* Task *
Examine the records and identify each line that includes the string "unit". Copy those lines.

━━ Data records

{"compound": "Pt7ZnGa4", "space_group": "P4mm", "method": "r²SCAN", "ΔH_f [eV atom⁻¹]": -0.5}
{"compound": "MnAg3Sn4", "space_group": "P-3m1", "method": "r²SCAN", "ρ [g/cm^3]": 7.84, "energy above the convex hull of competing phases [meV per atom]": 95, "energy of cohesion [eV atom⁻¹]": 3.03, "D(E_F) [per eV per atom]": 0.38}
{"compound": "Ti2RuIr", "space_group": "P4/mmm", "system": "(100) surface", "method": "r²SCAN", "surface energy per unit area [J m⁻²]": 2.3}
{"compound": "HgGeF6", "space_group": "R-3", "method": "r²SCAN+rVV10", "magnetic moment per atom [Bohr magnetons per atom]": 0.0}
{"compound": "IrSbTe", "space_group": "P213", "method": "r²SCAN+rVV10", "ρ [g/cm^3]": 11.03, "energy above the convex hull of competing phases [meV per atom]": -99, "energy of cohesion [eV atom⁻¹]": 4.74, "expt.": "density = 11.2 g/cm³ (pyrite type, 298 K, ordered, X-ray density)"}
{"compound": "Ba2AgNb3O10", "space_group": "I-4m2", "method": "r²SCAN", "magnetic moment per atom [Bohr magnetons per atom]": 0.0}
{"compound": "Mn2Os3Si(1 3 2)", "space_group": "Cmcm", "method": "r²SCAN", "electron work function [eV]": 4.9}
{"compound": "MgZn3O4", "space_group": "Pm-3m", "method": "HSE", "magnetic moment per atom [Bohr magnetons per atom]": 0.0}
{"compound": "TcSi22O44(SO4)", "space_group": "C2", "method": "r²SCAN", "remark": "the magnetic order is undecided", "magnetic moment per atom [Bohr magnetons per atom]": 0.0}
{"compound": "TiNiSn (titanium nickel tin)", "space_group": "F-43m", "method": "LAK", "volume per atom [Å³/atom]": 18, "expt.": "volume = 17.47 Å³/atom (diffraction)"}
{"compound": "ErScNi", "space_group": "Pmc2_1", "method": "r²SCAN", "ΔH_f [eV atom⁻¹]": -0.3}
{"compound": "GaWN3", "space_group": "Cmme", "method": "r²SCAN", "ρ [g/cm^3]": 5.56, "energy above the convex hull of competing phases [meV per atom]": 214, "energy of cohesion [eV atom⁻¹]": 5.35}
{"compound": "YSn4Te2", "space_group": "P-3m1", "method": "r²SCAN", "ρ [g/cm^3]": 5.29, "energy above the convex hull of competing phases [meV per atom]": 61, "energy of cohesion [eV atom⁻¹]": 3.68, "D(E_F) [per eV per atom]": 0.01}
{"compound": "Li2In2GeSe6", "space_group": "Cc", "system": "(110) surface", "method": "r²SCAN+rVV10", "remark": "perhaps lowered by a distortion", "surface energy per unit area [J m⁻²]": 0.4}
{"compound": "RbCu2Ga3O6", "space_group": "R-3m", "method": "HSE", "calculated VBM–CBM gap [eV]": 2.5}
{"compound": "ZrMoC2(11-28)", "space_group": "P6_3/mmc", "method": "r²SCAN", "electron work function [eV]": 3.6}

Calculated properties

orthorhombic Ga2AlBi3 intermetallic [Pmm2]; PET-OMAD-S (machine-learned potential); E_f 0.08 eV per atom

━━━━

* Result below *
{"compound": "Ti2RuIr", "space_group": "P4/mmm", "system": "(100) surface", "method": "r²SCAN", "surface energy per unit area [J m⁻²]": 2.3}
{"compound": "Li2In2GeSe6", "space_group": "Cc", "system": "(110) surface", "method": "r²SCAN+rVV10", "remark": "perhaps lowered by a distortion", "surface energy per unit area [J m⁻²]": 0.4}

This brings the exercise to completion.